In the oil and gas industry, primary and secondary recovery methods typically can produce on the average about one-third of the original oil in place (OOIP), while enhanced oil recovery (EOR) techniques can boost oil recovery to 40–60% of OOIP.
Common EOR methods include gas flooding , chemical EOR and thermal EOR. Recently, gas injection EOR gained extensive attention due to its wide application in shale reservoirs. In US, the existence of natural CO2 resources makes it possible to use CO2 as one of the main injection agents to enhance hydrocarbon recovery. Reported studies show that CO2 –EOR brings huge potential in improving oil production from shale reservoirs in North America and some mature oil fields. A successful CO2-EOR project would take advantage of the injected CO2 to produce residual oil leftover from the primary and secondary recovery stages, and safely store large volume of CO2 gas for a long time period. Thus CO2-EOR is also considered as one important approach to reduce global greenhouse gas emissions. CO2 has been utilized as a miscible/immiscible injectant in numerous enhanced oil recovery (EOR) projects in the US and it has been observed that much of the injected CO2 remains underground during the life of the project.

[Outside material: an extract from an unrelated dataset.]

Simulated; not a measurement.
{"formula": "AgZnGaTe3", "space_group": "Cm", "property": "point defect", "of": {"defect": "Zn on Ga's site"}, "method": {"name": "DD-RSH-CAM supercell at one k-point, with the atoms held where r²SCAN+rVV10 left them after a search in PBEsol, and corrected for its size", "program": "VASP 6.6.1, with our DFT code for the band gap and the permittivities, and pydefect 0.10.1 for the correction", "known_error": "This sort of defect wasn't checked systematically, but donors' levels deeper than 0.1 eV were 0.4 eV from measured ones on average, and anion vacancies' 0.2 eV."}, "notes": ["Those differ slightly, which adds to the error of any difference between the runs, and can by itself fail a check.", "Charges from +1 to −1 were calculated, in a supercell of 48 atoms whose images lie 10.7 Å apart. There, at one mean-value k-point, away from Γ, VASP relaxed seven defect structures with PBEsol, and then, with r²SCAN+rVV10, the best at each charge that the defect held. A relaxation stops, often at its first step in the second functional, once it is predicted to gain under 4 meV more in the first or 8 meV in the second, and that gain is counted. One that runs out of steps may have up to 50 meV left. The size correction (after Kumagai and Oba) uses a static permittivity of 10.5 to 11.2 by axis, from our DFT code's perturbation theory with r²SCAN. That functional gives this crystal a direct gap of only 0.53 eV, so the permittivity is a rough one, from a coarse k-mesh that avoids the points of high symmetry.", "The remaining notes are on the crystal's structure and ground state.", "r²SCAN+rVV10 puts Cu's and Ag's filled d levels too high, so such a compound's gap is typically 0.6 to 1.1 eV too narrow, and can close.", "With spin–orbit coupling a gap in r²SCAN+rVV10 is usually too narrow, so it needn't be nearer the real one than the gap without."], "caution": "Some of these results are doubtful; see the notes after them.", "values": {"stable_charges": null, "transition_levels": null}, "structure": {"cell": {"a": 14.475, "b": 4.325, "c": 6.264, "beta": 115.54}, "sites": [["Ag", "2a", 0, 0, 0], ["Zn", "2a", 0.3327, 0, 0.3272], ["Ga", "2a", 0.6645, 0, 0.6748], ["Te", "2a", 0.1719, 0, 0.4286], ["Te", "2a", 0.4971, 0, 0.7254], ["Te", "2a", 0.8269, 0, 0.0819]], "relaxed_in": "r²SCAN+rVV10", "starting_structure": "a calculated one, made by putting other elements into a structure from the Materials Project or the Crystallography Open Database and relaxing it with the learned potential PET-OMat"}, "ground_state": {"method": "r²SCAN+rVV10", "program": "our DFT code", "energy_above_hull_meV_per_atom": 17, "magnetic_order": "none"}, "notes_on_the_results": {"notes": ["VASP then ran DD-RSH-CAM on three of the defect's structures and on the perfect cell, with the atoms held. Those are the states that were stable in r²SCAN or might become so, and the hybrid hasn't tested any other charge. The valence-band top is the perfect cell's highest level, moved by r²SCAN's step from its k-point to the true top, and the gap of 1.2 eV is DD-RSH-CAM's by our DFT code. These values leave out spin–orbit coupling, which narrows the ground state's gap by 0.11 eV. DD-RSH-CAM's share of exact exchange falls from 100% at short range to 11% at long range, which is the inverse of the crystal's electronic permittivity, and is half way between at 0.4 Å.", "Its levels in DD-RSH-CAM aren't settled, since not every run finished soundly.", "Counting from the valence-band top, the study from r²SCAN+rVV10's energies, in HSE06's gap of 1.0 eV, has (0/−1) shallow, about 0.033 eV from the valence-band top by a hydrogen-like model.", "These further numbers aren't settled. By DD-RSH-CAM's own states, at 0 and −1, (0/−1) lies 0.01 eV above the valence-band top."]}, "run_times": {"this_property": ["Our DFT code, r²SCAN DFPT permittivity and Born charges with their ground state (6 atoms, 192 k-points, further k-points of its own for the field's response): 87 s on 16 vCPUs (Intel Xeon).", "Our DFT code, RPA@r²SCAN dielectric matrix at one q-point with its ground state (6 atoms, 4 k-points, 738 empty bands, 150 eV screening cutoff): 9 s on 16 vCPUs (AMD EPYC).", "Our DFT code, DD-RSH-CAM single point (6 atoms, 100 k-points): 1.8 min on 16 vCPUs (AMD EPYC).", "Our DFT code, DD-RSH-CAM's screened stand-in single point with band energies (6 atoms, 100 k-points, bands at 3 k-points): 2.4 min on 16 vCPUs (AMD EPYC).", "Our DFT code, r²SCAN single point, 2 runs (6 atoms): 7 s (48 k-points) and 25 s (192 k-points) on 4 vCPUs (Intel Xeon).", "Our DFT code, r²SCAN single point with band energies, 3 runs (6 atoms, 135 k-points): from 12 s (bands at 4 k-points) to 43 s (bands at 204 k-points) on 4 vCPUs (Intel Xeon 6975P-C), summing to 71 s.", "Our DFT code, HSE06 single point with band energies (6 atoms, 100 k-points, bands at 3 k-points): 87 s on 16 vCPUs (AMD EPYC).", "Our DFT code, HSE06 single point (6 atoms, 100 k-points): 37 s on 16 vCPUs (AMD EPYC 9R45).", "Our DFT code, r²SCAN DFPT permittivity and Born charges with their ground state (6 atoms, 48 k-points): 2.8 min on 4 vCPUs (AMD EPYC 9R45).", "Our DFT code, r²SCAN DFPT Γ-point phonons with their ground state (6 atoms, 48 k-points): 9.1 min on 4 vCPUs (AMD EPYC 9R45).", "pydefect, finite-size charge corrections, 10 runs: 2 s each on 4 vCPUs, summing to 20 s.", "Its runs, timed or not, include those on the perfect crystal, and the semilocal search for the defect's structures."]}}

Carbon dioxide-Enhanced Oil Recovery (CO2-EOR) is known as one of techniques for hydrocarbon production improvement as wells as an important candidate to reduce greenhouse gas emissions. Thus, an ideal development strategy for a CO2-EOR project would consider multiple objectives including to maximize oil recovery, CO2 storage volume and project economic outcomes.
This work proposes a robust computational framework that couples artificial neural network (ANN) and multi-objective optimizers to optimize the aforementioned objectives in CO2-EOR processes simultaneously. Expert ANN systems are trained and employed as surrogate models of the high-fidelity compositional simulator in the optimization workflow. The robustness of the development optimization protocol is confirmed via a synthetic injection-pattern-base case study.
Afterward, a field implementation to Morrow-B formation to optimize the tertiary recovery stage of the field development is discussed. This work compares the optimum solution found using an aggregate objective function and the solution repository (Pareto front) generated by the multi-objective optimization process. The comparison indicates the existence of potential multi-solutions satisfying certain criteria in a CO2-EOR project designing, which cannot be found using the traditional weighted sum method. The optimization results provide significant insight into the decision-making process of the CO2-EOR project when multiple objective functions are considered.